While European banks knock on their governments’ doors for bailouts, in Lebanon the sovereign owes its local banks $30 billion as of August 2012, 20 percent of the banking sector’s balance sheet. But the growth in lending to the sovereign has been slowing — for the first eight months of the year it increased just 2 percent, following a 6 percent decrease in the same period of last year.
As Executive went to print, Lebanon was still in the process of raising $2 billion in Eurobonds to refinance $1.5 billion worth of debt maturing in 2013, while using the rest for treasury expenditures. In June, the country issued Eurobonds worth another $2 billion for the early redemption of Lebanese lira treasury bills and two months prior to that, in April, $950 million worth of Eurobonds were issued. So if the latest issue goes according to plan, Lebanon would have raised a total of $5 billion in 2012, as it had originally planned at the beginning of the year.
Balance the budget
Due to attractive interest rates, the government has been able to depend on the country’s banks to fund its expenses year after year — a situation that becomes less tenable as growth rates of deposits flowing into the banking sector drop (see overview page 88).
Lebanon’s debt-to-gross domestic product ratio has been consistently falling: from a jaw dropping 180 percent in 2006 to around 130 percent today. With GDP no longer growing at the high single digit rates that were enjoyed in the past — as the year ends the IMF expects a 2 percent growth for 2012 — the debt component needs to come down for the ratio to continue on falling.

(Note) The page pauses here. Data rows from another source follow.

When R3m-phase InGaZnO4 doped on the Ga site at Ti/(Ti + Ga) = 25 at.% (3.1×10²¹ Ti atoms/cm³) (crystal with Ga and Zn in separate layers, periodic array of neutral dopants, at the undoped r2SCAN lattice, no spin-orbit coupling) is calculated with LAK on r2SCAN geometries (remark: not checked against measurements; dopant states pin the Fermi level, so the carrier count is an estimate), the change in VBM energy due to doping, with the host atom cores as reference is -0.122 eV, the unfolded spectral weight of the valence band maximum is 97 %, the percentage contribution of titanium to the valence band maximum (VBM) is 1.0 %, the valence-band-edge spin splitting ΔEv (minority − majority) is 0.006 eV, the shift of the conduction band minimum on doping, referenced to the host atomic cores is 0.198 eV and the remaining spectral weight at the bottom of the conduction band is 94 %.
We ran DFT-r2SCAN on c-Ge (Fd-3m) at a substitutional Te doping level of 6.8×10²⁰ cm⁻³ (atomic fraction 1.56%) (periodic array of neutral dopants, at the undoped r2SCAN lattice, no spin-orbit coupling, conduction band edge taken at L) (remark: not checked against measurements) and found that its change in VBM energy due to doping, with the host atom cores as reference is -0.107 eV, its unfolded spectral weight of the valence band maximum is 97 %, its percentage contribution of tellurium to the valence band maximum (VBM) is 2.6 %, its shift of the conduction band minimum on doping, referenced to the host atomic cores is -0.116 eV, its remaining spectral weight at the bottom of the conduction band is 93 % and its proportion of the CBM wavefunction residing on Te is 2.6 %.
When 3C-SiC (F-43m) with B on 6.25% of the C sites (3.0×10²¹ cm⁻³) (periodic array of neutral dopants, at the undoped r2SCAN lattice, no spin-orbit coupling) is calculated with LAK on r2SCAN geometries (remark: not checked against measurements), the change in VBM energy due to doping, with the host atom cores as reference is 0.475 eV, the unfolded spectral weight of the valence band maximum is 74 %, the percentage contribution of boron to the valence band maximum (VBM) is 17 %, the shift of the conduction band minimum on doping, referenced to the host atomic cores is 0.129 eV, the remaining spectral weight at the bottom of the conduction band is 99 % and the proportion of the CBM wavefunction residing on B is 1.8 %.
When 2H-WS2 (P63/mmc) with P on 1% of the S sites (3.7×10²⁰ cm⁻³) (bulk layered crystal, periodic array of neutral dopants, at the undoped r2SCAN+rVV10 lattice, no spin-orbit coupling) is calculated with TASK on r2SCAN+rVV10 geometries (remark: not checked against measurements), the change in VBM energy due to doping, with the host atom cores as reference is 0.059 eV, the unfolded spectral weight of the valence band maximum is 96 %, the percentage contribution of phosphorus to the valence band maximum (VBM) is 2.0 %, the shift of the conduction band minimum on doping, referenced to the host atomic cores is 0.013 eV, the remaining spectral weight at the bottom of the conduction band is 98 % and the proportion of the CBM wavefunction residing on P is 0.1 %.
When Ge-doped 3C-SiC (F-43m) with 6.25% of the C sites substituted (3.0×10²¹ cm⁻³) (periodic array of neutral dopants, at the undoped r2SCAN lattice, no spin-orbit coupling) is calculated with LAK on r2SCAN geometries (remark: not checked against measurements), the change in VBM energy due to doping, with the host atom cores as reference is 0.702 eV, the unfolded spectral weight of the valence band maximum is 55 % and the percentage contribution of germanium to the valence band maximum (VBM) is 24 %.
We ran DFT-r2SCAN on Zn-site-doped ZnO (P63mc, [Mg]/([Mg]+[Zn]) = 6.25%, N_Mg = 2.6×10²¹ cm⁻³) (periodic array of neutral dopants, at the undoped r2SCAN lattice, no spin-orbit coupling) (remark: not checked against measurements) and found that its change in VBM energy due to doping, with the host atom cores as reference is -0.053 eV, its unfolded spectral weight of the valence band maximum is 94 %, its percentage contribution of magnesium to the valence band maximum (VBM) is 0.1 %, its shift of the conduction band minimum on doping, referenced to the host atomic cores is 0.087 eV, its remaining spectral weight at the bottom of the conduction band is 99 % and its proportion of the CBM wavefunction residing on Mg is 1.2 %.
We ran LAK on r2SCAN geometries on hexagonal ZnO (P63mc) in which Sn substitutes for 1.39% of the Zn (dopant concentration 5.9×10²⁰ cm⁻³) (periodic array of neutral dopants, at the undoped r2SCAN lattice, no spin-orbit coupling) (remark: not checked against measurements; its carriers are neither clearly free nor bound) and found that its change in VBM energy due to doping, with the host atom cores as reference is -0.015 eV, its unfolded spectral weight of the valence band maximum is 98 % and its percentage contribution of tin to the valence band maximum (VBM) is 0.0 %.
We ran HSE06 on r2SCAN geometries on Si3Ge (P-4m2) with Bi on 12.5% of the Ge sites (1.5×10²¹ cm⁻³) (ordered alloy, periodic array of neutral dopants, at the undoped r2SCAN lattice, no spin-orbit coupling) (remark: not checked against measurements) and found that its change in VBM energy due to doping, with the host atom cores as reference is -0.043 eV, its unfolded spectral weight of the valence band maximum is 98 %, its percentage contribution of bismuth to the valence band maximum (VBM) is 6.0 %, its shift of the conduction band minimum on doping, referenced to the host atomic cores is -0.449 eV, its remaining spectral weight at the bottom of the conduction band is 83 % and its proportion of the CBM wavefunction residing on Bi is 13 %.
We ran HSE06 on r2SCAN geometries on crystalline SiGe (F-43m) containing 6.25 Sb_Ge impurities per hundred Ge sites (1.5×10²¹ cm⁻³) (ordered alloy, periodic array of neutral dopants, at the undoped r2SCAN lattice, no spin-orbit coupling) (remark: not checked against measurements) and found that its change in VBM energy due to doping, with the host atom cores as reference is -0.081 eV, its unfolded spectral weight of the valence band maximum is 99 %, its percentage contribution of antimony to the valence band maximum (VBM) is 5.0 %, its shift of the conduction band minimum on doping, referenced to the host atomic cores is -0.140 eV, its remaining spectral weight at the bottom of the conduction band is 97 % and its proportion of the CBM wavefunction residing on Sb is 7.9 %.
We ran TASK on r2SCAN geometries on Zn-site-doped InGaZnO4 (R3m, Zr/(Zr + Zn) = 6.25 at.%, N_Zr = 7.7×10²⁰ cm⁻³) (crystal with Ga and Zn in separate layers, periodic array of neutral dopants, at the undoped r2SCAN lattice, no spin-orbit coupling) (remark: not checked against measurements) and found that its change in VBM energy due to doping, with the host atom cores as reference is -0.086 eV, its unfolded spectral weight of the valence band maximum is 80 %, its percentage contribution of zirconium to the valence band maximum (VBM) is 0.1 %, its shift of the conduction band minimum on doping, referenced to the host atomic cores is -0.082 eV, its remaining spectral weight at the bottom of the conduction band is 99 % and its proportion of the CBM wavefunction residing on Zr is 0.4 %.
When Sb-doped 4H-SiC (P6₃mc, 1.56% of Si sites substituted, 7.6×10²⁰ cm⁻³) (periodic array of neutral dopants, site beside 4 C (hexagonal), at the undoped r2SCAN lattice, site symmetry 3m, no spin-orbit coupling) is calculated with LAK on r2SCAN geometries (remark: not checked against measurements; another form is close in energy, and other methods may prefer it), the change in VBM energy due to doping, with the host atom cores as reference is -0.028 eV, the unfolded spectral weight of the valence band maximum is 99 %, the percentage contribution of antimony to the valence band maximum (VBM) is 0.5 %, the shift of the conduction band minimum on doping, referenced to the host atomic cores is -0.074 eV, the remaining spectral weight at the bottom of the conduction band is 96 % and the proportion of the CBM wavefunction residing on Sb is 6.5 %.
When hexagonal 2H-WS2 (P63/mmc) with S sites 2.08% occupied by N (7.7×10²⁰ dopants/cm³) (bulk layered crystal, periodic array of neutral dopants, at the undoped r2SCAN+rVV10 lattice, no spin-orbit coupling) is calculated with LAK on r2SCAN+rVV10 geometries (remark: not checked against measurements), the change in VBM energy due to doping, with the host atom cores as reference is 0.174 eV, the unfolded spectral weight of the valence band maximum is 83 %, the percentage contribution of nitrogen to the valence band maximum (VBM) is 4.7 %, the shift of the conduction band minimum on doping, referenced to the host atomic cores is 0.065 eV, the remaining spectral weight at the bottom of the conduction band is 94 % and the proportion of the CBM wavefunction residing on N is 0.3 %.
We ran LAK on r2SCAN geometries on Te-doped 3C-SiC (F-43m) with 6.25% of the C sites substituted (3.0×10²¹ cm⁻³) (periodic array of neutral dopants, at the undoped r2SCAN lattice, no spin-orbit coupling) (remark: not checked against measurements) and found that its change in VBM energy due to doping, with the host atom cores as reference is 0.211 eV, its unfolded spectral weight of the valence band maximum is 76 %, its percentage contribution of tellurium to the valence band maximum (VBM) is 21 %, its shift of the conduction band minimum on doping, referenced to the host atomic cores is -0.513 eV, its remaining spectral weight at the bottom of the conduction band is 96 % and its proportion of the CBM wavefunction residing on Te is 7.5 %.
We ran TASK on r2SCAN geometries on β-Ga2O3:Sc (C2/m) with [Sc] = 1.6×10²¹ cm⁻³ (4.17% of the Ga sites) (periodic array of neutral dopants, site beside 6 O, at the undoped r2SCAN lattice, site symmetry m, no spin-orbit coupling) (remark: not checked against measurements) and found that its change in VBM energy due to doping, with the host atom cores as reference is -0.021 eV, its unfolded spectral weight of the valence band maximum is 99 %, its percentage contribution of scandium to the valence band maximum (VBM) is 0.1 %, its shift of the conduction band minimum on doping, referenced to the host atomic cores is 0.141 eV, its remaining spectral weight at the bottom of the conduction band is 96 % and its proportion of the CBM wavefunction residing on Sc is 0.5 %.
When c-Si (Fd-3m) at a substitutional Te doping level of 9.2×10²⁰ cm⁻³ (atomic fraction 1.85%) (periodic array of neutral dopants, at the undoped r2SCAN lattice, no spin-orbit coupling) is calculated with HSE06 on r2SCAN geometries (remark: not checked against measurements), the change in VBM energy due to doping, with the host atom cores as reference is -0.098 eV, the unfolded spectral weight of the valence band maximum is 97 %, the percentage contribution of tellurium to the valence band maximum (VBM) is 3.2 %, the shift of the conduction band minimum on doping, referenced to the host atomic cores is -0.206 eV, the remaining spectral weight at the bottom of the conduction band is 83 % and the proportion of the CBM wavefunction residing on Te is 8.3 %.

“I believe banks will exert pressure on the government to balance the budget,” says Assaf. With deposits unlikely to start flowing back into the banks’ vaults at supersonic rates any time soon, the sector will likely continue conservatively allocating its resources favoring the fatigued, yet more lucrative, private sector over the heavily indebted public sector; unless the well overdue reforms are implemented.
“If reforms which should have started years ago are implemented, it will create opportunities; they have to happen one day,” says FNB’s Nemr.